* WHAT IS NEEDED:
Pull every line containing the word "molecule" from the records.

* ENTRIES SHOWN:
......
DFT results

## C11b-WSi₂ (103)[010] STGB with interstitial C, lowest-energy interstitial site, one solute atom per 1.00 nm²
r²SCAN results
remark: not checked against measurements
segregation energy from an interstitial site in bulk WSi2 (negative if bound): -2.84 eV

We ran HSE03 on a sheet of Sb2Te3 in R-3m (3 layers) and found that its ionization potential (IP) is 4.71 eV.
We ran rev-vdW-DF2 on a 2D sheet of CoSO in P3m1, no. 156 (2 layers) and found that its mean nearest-neighbour distance is 2.023 angstrom, its geometric thickness (center to center of the outermost atoms) is 6.849 angstrom and its average interlayer spacing is 4.629 angstrom.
crystal; space group; system; functional; remark; result
Nb2W2Mo3; C2/m; -; GGA-PBEsol; -; calculated energy band gap 0.00 eV
A15 Ta3Au; Pm-3n; Sc_Ta center, with 8.33% scandium; HSE; -; mean density of states in a window of roughly ±0.4 eV centred on E_F 0.760 states/eV per atom
Mn2CoGa; F-43m; Ge_Ga center, 1 out of 8; PBEsol+DMFT; -; "maximum dynamically screened moment of a d shell in the paramagnetic state 3.296 μ_B; largest equal-time local magnetic moment of any d shell 3.516 μ_B"
Sr2NiCu(11-20) surface; R3m; t_film = 6.2 Å; HSE; -; work function 2.92 eV
Ti3NbAl8; Cm; -; MS-PBEl; -; mean density of states in a window of roughly ±0.4 eV centred on E_F 0.419 states/eV per atom
Ni5InTe; P4/mmm; H_i⁰ center, 28-atom simulation cell; LDA; -; mean density of states in a window of roughly ±0.4 eV centred on E_F 0.633 states/eV per atom
Mn5Al8; R3m; Ni_Mn center (next to 8 Al and 4 Mn), 1 out of 10; r²SCAN; -; "mean density of states in a window of roughly ±0.4 eV centred on E_F 0.459 states/eV per atom; degree of spin polarisation around E_F -23.31 %; total magnetic moment per cell 25.88 μ_B; maximum site-projected spin moment 3.406 μ_B"
WCo3(100) surface; Pmmn; t_film = 8.1 Å; GGA-PBEsol; -; surface energy σ 3.09 J/m2
AlB2N3; Pm; neutral N vacancy (site 2 of 6), 48-atom cell; LDA; -; "total magnetic moment per cell 1 μ_B; maximum site-projected spin moment 0.326 μ_B"
Mo2CoNi; P4/mmm; V_Co⁰ center, 32-atom supercell, elemental reference states; r²SCAN; -; defect formation energy 2.04 eV
NaMoCl6; R-3; Na_Mo⁰ center, 32-atom simulation cell; r²SCAN; -; "mean outward displacement of first-shell atoms from the defect site 0.422 Å; maximum atomic displacement in the host lattice 0.425 Å"
BaSn5Te6(010) surface; C2/m; t_film = 13.6 Å; r²SCAN; -; surface energy σ 0.26 J/m2
Y2Sc3AlN6; Pm; V_Y⁰ center (site 1 of 2), 24-atom simulation cell; r²SCAN; -; "calculated largest gap near E_F 1.241 eV; calculated electronic gap between occupied and empty levels 0.000 eV"
Mo2V2S7Se; P3m1; v_S⁰ center (site 6 of 7), 36-atom supercell, elemental reference states; MACE-MPA-0 (machine-learned potential); doubtful: it includes the strain energy of another functional's geometry; defect formation energy 2.23 eV
HfPd6In; P4/mmm; -; r²SCAN; -; cell volume per atom 15.9 A^3/atom
ZrTiNi4Si12; C2/m; -; r²SCAN; -; "power reflection coefficient at 589 nm 51.08 %; real part of the complex refractive index at 589 nm 3.696; imaginary part of the refractive index at 589 nm 2.858; real part of the complex refractive index at 193 nm 1.695; imaginary part of the refractive index at 193 nm 2.737"
Ba3RuN3(0001) surface; P6_3/m; t_film = 10.9 Å; GGA-PBEsol; -; ionization potential 2.37 eV
Ca5InGa2; Fmmm; V_Ca⁰ center (14-fold site), 32-atom supercell, elemental reference states; r²SCAN; -; defect formation energy 1.45 eV
YHfCo4; F-43m; Co_Hf⁰ center, 24-atom simulation cell; r²SCAN; doubtful: two programs disagree under PBEsol; total magnetic moment per cell 19.85 μ_B
HfSeTe; P1; V_Hf⁰ center (site 1 of 5), 30-atom simulation cell; LDA; -; mean density of states in a window of roughly ±0.4 eV centred on E_F 0.293 states/eV per atom
MgPd3P; -; (010)-oriented film, around 8 Å in thickness, indices relative to the ordered structure's axes; r²SCAN; -; mean density of states in a window of roughly ±0.2 eV centred on E_F 0.487 states/eV per atom
NbCoAl; Amm2; neutral Co-on-Al antisite (next to 4 Al, 2 Co and 6 Nb), 36-atom cell, from the pure elements; HSE; doubtful: it includes the strain energy of another functional's geometry; defect formation energy 1.71 eV
Ba2YbReO6; Fm-3m; -; HSE; -; mean density of states in a window of roughly ±0.4 eV centred on E_F 0.379 states/eV per atom
IrCo2NiGa4; R-3m; (11-20) surface, 6.2 Å film; PET-OMat-S (machine-learned potential); -; surface energy σ 1.14 J/m2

Computed values

Q: What does PBE+D3(BJ) give for a neutral Al antisite on the Ga site (AlGa) in GaAlO$_3$ [R3c, No. 161] (40-atom simulation cell)?
A: The computed widest gap near the Fermi level is 4.090 eV and the computed gap between filled and empty levels is 4.090 eV.
Experimentally, GaAlO3 (alloy, R-3c) has a band gap of 6.45 eV (film, XPS energy-loss onset).

Task: estimate the PET-OMat-S (machine-learned potential) result for ScNbRu$_2$Si$_2$ [Pmn2$_1$, No. 31].
Answer: shear modulus (Hill average) 75.98 GPa, Young's modulus (Hill average) 200.7 GPa, highest zone-centre vibration of the computed cell 405.8 cm⁻¹, Poisson's ratio (Hill average) 0.320, longitudinal speed of sound in a polycrystal 6.379 km/s and transverse speed of sound in a polycrystal 3.279 km/s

Calculations on NiIn4Cu2 (I4/mmm) with SevenNet-0 (machine-learned potential) yield a lowest optical phonon at the zone centre (negative if imaginary) of -53.01 cm⁻¹. Calculations on AlLaZnIn2 (I4mm) with r²SCAN yield an energy of formation of -0.47 eV per atom. With PET-OMat-S (machine-learned potential), we obtain for Mg$_3$Sc$_4$Ta (No. 123) a shear modulus (Hill average) of 24.02 GPa, a Young's modulus (Hill average) of 62.73 GPa, an elastic constant C11 of 102.2 GPa, an elastic constant C12 of 8.87 GPa, an elastic constant C13 of 48.03 GPa and an elastic constant C33 of 71.59 GPa. With MACE-MPA-0 (machine-learned potential), we obtain for Pb4Zr3O10 (I4/mmm) (on the lattice of Ba4Zr3O10) (remark: without LO-TO splitting) a top optical phonon of 641 cm⁻¹.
First-principles data

## gas-phase reaction Rh(hfac)(C2H4)2 + H2 → RhH(C2H4)2 + Hhfac, hfac: hexafluoroacetylacetonato
transition-state theory on CCSD(T)//PBE0-D3(BJ) results
remark: not checked against measurements; the saddle lies below the separated products; oxidative addition wasn't searched
log10 of the rate per molecule in s⁻¹ at a co-reactant partial pressure of 100 Pa and 200 °C: -8.6
log10 of the rate per molecule in s⁻¹ at a co-reactant partial pressure of 100 Pa and 300 °C: -6.3
log10 of the rate per molecule in s⁻¹ at a co-reactant partial pressure of 100 Pa and 400 °C: -4.7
......
* EXERCISE OUTPUT:
log10 of the rate per molecule in s⁻¹ at a co-reactant partial pressure of 100 Pa and 200 °C: -8.6
log10 of the rate per molecule in s⁻¹ at a co-reactant partial pressure of 100 Pa and 300 °C: -6.3
log10 of the rate per molecule in s⁻¹ at a co-reactant partial pressure of 100 Pa and 400 °C: -4.7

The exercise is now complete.